Bar/bat mitzvah t-shirts

Anonymous
It is hardly tone deaf to not invite 1000 kids in a grade to a party. If your child was not invited by a friend, then obviously they need to rethink that friendship. If your child has no friends having a Bar Mitzvah, why would this possibly upset them?! Teach your kids to live in the world. They are not babies and they can’t have everything they want.

This is absolutely ridiculous.
Anonymous
Anonymous wrote:It is hardly tone deaf to not invite 1000 kids in a grade to a party. If your child was not invited by a friend, then obviously they need to rethink that friendship. If your child has no friends having a Bar Mitzvah, why would this possibly upset them?! Teach your kids to live in the world. They are not babies and they can’t have everything they want.

This is absolutely ridiculous.



Tone deaf was referring to the t-shirts to advertise who went and who didn't. Nobody said you have to invite everyone. Just be discreet. Kids know they weren't invited. They don't need a reminder on Monday.
Anonymous
Anonymous wrote:
Anonymous wrote:
Anonymous wrote:It's a t-shirt or a sweatshirt. You people are insane. And we wonder why kids today have so much anxiety....

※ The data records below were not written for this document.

Simulation summary

Calculations on gold atoms randomly occupying aluminum lattice sites in AuAl2 [No. 225] (9% of Al sites, equivalent to 5.8 per 100 total lattice sites) with PBEsol yield a Fermi-level DOS per atom of 0.32 states/(eV atom).
With r²SCAN on PBEsol geometries, we obtain for silicon atoms randomly occupying hafnium lattice sites in HfN [No. 225] (12% of Hf sites, equivalent to 5.8 per 100 total lattice sites) a Fermi-level DOS per atom of 0.28 states/(eV atom).
With r²SCAN on PBEsol geometries, we obtain for randomly placed interstitial C atoms in W [Im-3m] (6.0 per 100 lattice sites) a Fermi-level DOS per atom of 0.46 states/(eV atom).
With LDA on PBEsol geometries, we obtain for aluminum atoms randomly occupying palladium lattice sites in Pd2Al3 [No. 164] (15% of Pd sites, equivalent to 6.0 per 100 total lattice sites) a Fermi-level DOS per atom of 0.22 states/(eV atom).
With PBEsol, we obtain for randomly placed V atoms on Si sites in VSi2 [P6222] (3.2 per 100 lattice sites, or 5% of the Si sites) a Fermi-level DOS per atom of 0.59 states/(eV atom).
With RPBE on rescaled r²SCAN geometries, we obtain for a free-standing (001) nanofilm (thickness 0.39 nm) of WSi2 [No. 139] (3-atomic-layer slab, Si-terminated on both sides, unrelaxed spacing of 1.29 Å to the subsurface W layer) (remark: a lower magnetic state may have been missed) a Fermi-level DOS per atom of 0.995 states/(eV atom).
With PBEsol, we obtain for randomly placed Si atoms on Mo sites in MoSi2 [I4/mmm] (3.2 per 100 lattice sites, or 10% of the Mo sites) a Fermi-level DOS per atom of 0.24 states/(eV atom).
With r²SCAN on rescaled PBEsol geometries, we obtain for a free-standing (111) nanofilm (thickness 1.13 nm) of Pt [No. 225] (5-layer slab) a Fermi-level DOS per atom of 2.52 states/(eV atom).
With RPBE on rescaled r²SCAN geometries, we obtain for a free-standing (11-20) nanofilm (thickness 0.65 nm) of MoP [No. 187] (4-layer slab) a Fermi-level DOS per atom of 0.750 states/(eV atom).
With RPBE on rescaled r²SCAN geometries, we obtain for a free-standing (11-20) nanofilm (thickness 1.78 nm) of Os [No. 194] (13-layer slab) (remark: the relaxation wasn't fully converged; functionals differ widely on its moments) a Fermi-level DOS per atom of 1.00 states/(eV atom).
Calculations on randomly distributed N vacancies in Ta2N [No. 164] (36% of N sites, equivalent to 12.1 per 100 total lattice sites) with PBEsol (remark: a cell changed shape, which a film might not allow) yield a Fermi-level DOS per atom of 0.43 states/(eV atom).
Calculations on a free-standing 0.44 nm thick (100) film of CoSi2 [Fm-3m] (3 atomic layers, both faces Si-terminated) with PBEsol on rescaled r²SCAN geometries yield a Fermi-level DOS per atom of 0.566 states/(eV atom).
With PBEsol on rescaled r²SCAN geometries, we obtain for a free-standing 0.78 nm diameter [001] nanowire of TiAl [P4/mmm] (indices of the four-atom cell, 12 atoms per repeat, as Al6Ti6) a Fermi-level DOS per atom of 0.704 states/(eV atom).
With RPBE on rescaled r²SCAN geometries, we obtain for a free-standing 0.21 nm thick (100) film of Cu3Al [Pmmn] (with the a axis shorter than b, 1 atomic layer) a Fermi-level DOS per atom of 0.453 states/(eV atom).
Calculations on randomly distributed Ti vacancies in Al3Ti [No. 139] (DO22 structure, 3.1 defects/100 lattice sites = 12% of Ti positions) with PBEsol yield a Fermi-level DOS per atom of 0.43 states/(eV atom).
Calculations on a free-standing 0.99 nm diameter [10-10] nanowire of TaN [P-6m2] (36 atoms per repeat, as Ta18N18) with r2SCAN (remark: magnetic here, unlike the bulk, perhaps spuriously) yield a Fermi-level DOS per atom of 0.186 states/(eV atom).
With r2SCAN, we obtain for a free-standing (100) nanofilm (thickness 3.08 nm) of Ir [No. 225] (16-layer slab) a Fermi-level DOS per atom of 0.892 states/(eV atom).
With PBEsol + non-self-consistent spin-orbit coupling on rescaled r²SCAN geometries, we obtain for a free-standing [001] NW (diameter 0.62 nm) of PtSi [No. 62] (Pt6Si6 per period, 12 atoms in total) (remark: partly reconstructed from the ideal cut) a N(E_F) (with broadening, E_F within the gap) of 0.125 states/(eV atom).
With PBEsol, we obtain for aluminum atoms randomly occupying copper lattice sites in CuAl [No. 12] (6% of Cu sites, equivalent to 3.0 per 100 total lattice sites) a Fermi-level DOS per atom of 0.24 states/(eV atom).
Calculations on a free-standing [10-10] NW (diameter 0.45 nm) of NbSi2 [No. 180] (Nb3Si6 per period, 9 atoms in total) with PBEsol on rescaled r²SCAN geometries (remark: partly reconstructed from the ideal cut) yield a Fermi-level DOS per atom of 0.480 states/(eV atom).
Calculations on a free-standing (110) nanofilm (thickness 0.89 nm) of Mo [No. 229] (4-layer slab) with PBEsol + non-self-consistent spin-orbit coupling on rescaled r²SCAN geometries yield a Fermi-level DOS per atom of 0.907 states/(eV atom).
With LDA on PBEsol geometries, we obtain for chlorine atoms randomly occupying ruthenium lattice sites in RuAl [No. 221] (12% of Ru sites, equivalent to 6.1 per 100 total lattice sites) (remark: many defects may have changed form on relaxing) a Fermi-level DOS per atom of 0.56 states/(eV atom).
Calculations on silicon atoms randomly occupying titanium lattice sites in TiN [No. 225] (6% of Ti sites, equivalent to 2.9 per 100 total lattice sites) with PBEsol yield a Fermi-level DOS per atom of 0.39 states/(eV atom).
Calculations on amorphous NiAl (melt-quenched) with PBEsol (remark: a learned potential made the glass) yield a g(E_F) of 0.44 states/(eV atom) and an energy above the Pm-3m crystal of 0.215 eV/atom.
Calculations on a free-standing 1.02 nm thick (100) film of Al3Sc [Pm-3m] (5 atomic layers, both faces Al-terminated, with 6 H atoms/nm² adsorbed in an ordered layer on the top face) with r2SCAN yield an electronic density of states D(E_F) per atom of the conducting material of 0.447 states/(eV atom).
Calculations on a free-standing 2.1 nm diameter [111] nanowire of Al [Fm-3m] (151 atoms per repeat) with r2SCAN yield a Fermi-level DOS per atom of 0.449 states/(eV atom).
With PBEsol on rescaled r²SCAN geometries, we obtain for a free-standing [100] NW (diameter 1.08 nm) of CoSi [No. 198] (Co19Si19 per period, 38 atoms in total) (remark: functionals differ widely on its moments) a Fermi-level DOS per atom of 0.645 states/(eV atom).
Calculations on a free-standing [110] NW (diameter 0.96 nm) of NbAs [No. 109] (Nb10As10 per period, 20 atoms in total) with RPBE on rescaled r²SCAN geometries (remark: partly reconstructed from the ideal cut) yield a Fermi-level DOS per atom of 0.631 states/(eV atom).
With r²SCAN on PBEsol geometries, we obtain for randomly distributed Al vacancies in Al2Ti [No. 65] (9% of Al sites, equivalent to 6.2 per 100 total lattice sites) a Fermi-level DOS per atom of 0.59 states/(eV atom).
Calculations on atomic site-swapping disorder in RhSi [No. 62] (long-range atomic order 0.90, ordered limit 1, random limit 0) with PBEsol (remark: a cell changed shape, which a film might not allow) yield a Fermi-level DOS per atom of 0.36 states/(eV atom) and an E − E_perfect per atom of 0.129 eV per atom.
Calculations on a free-standing (110) nanofilm (thickness 1.05 nm) of RhAl [No. 221] (slab of 5 atomic layers, ordered N adlayer (8 atoms/nm²) on the top surface) with RPBE on rescaled r²SCAN geometries (remark: functionals differ widely on its moments) yield an electronic density of states D(E_F) per atom of the conducting material of 0.417 states/(eV atom).
Calculations on a free-standing (100) nanofilm (thickness 0.46 nm) of ZrN [No. 225] (2-layer slab) with PBEsol on rescaled r²SCAN geometries yield a Fermi-level DOS per atom of 0.488 states/(eV atom).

You are being a very literal thinker. Do you understand how paramount exclusion and inclusion are in middle school? Do you understand that there is no need to give out t-shirts which point out who was included? Sure kids already hear talk about it, but now you have a visual reminder. This is not about protecting special snowflakes. it is about basic human decency. You may not get it until one day you have your own life lesson with your own kid and suddenly it dawns on you that you were ignorant.


I'm a different poster, and someone who grew up in NY where bar/bat mitzvah t-shirts were very common. Kids wore them to school a couple of times, then made them their gym t-shirt or something. Some kids had a dozen, some kids had one or two. It was no big deal. Sometimes kids had a t-shirt from a kid's bar mitzvah and nobody liked that kid anyway. This is really not a big deal. Parents need to teach their kids not to see everything as a personal slight. Everyone can't be invited to everything.


If plenty of adults get their feathers ruffled not being invited to weddings or other social events, then you can assume even more middle schools get upset. It's enough they listen to people talking about. Now you have to be reminded everytime you see that obnoxious t-shirt. Plus, what are you teaching to bar mitzvah boy when you give out t-shirts commemorating his birthday party? T-shirts are for school events, sports teams and that sort of thing. No need to encourage narcissism.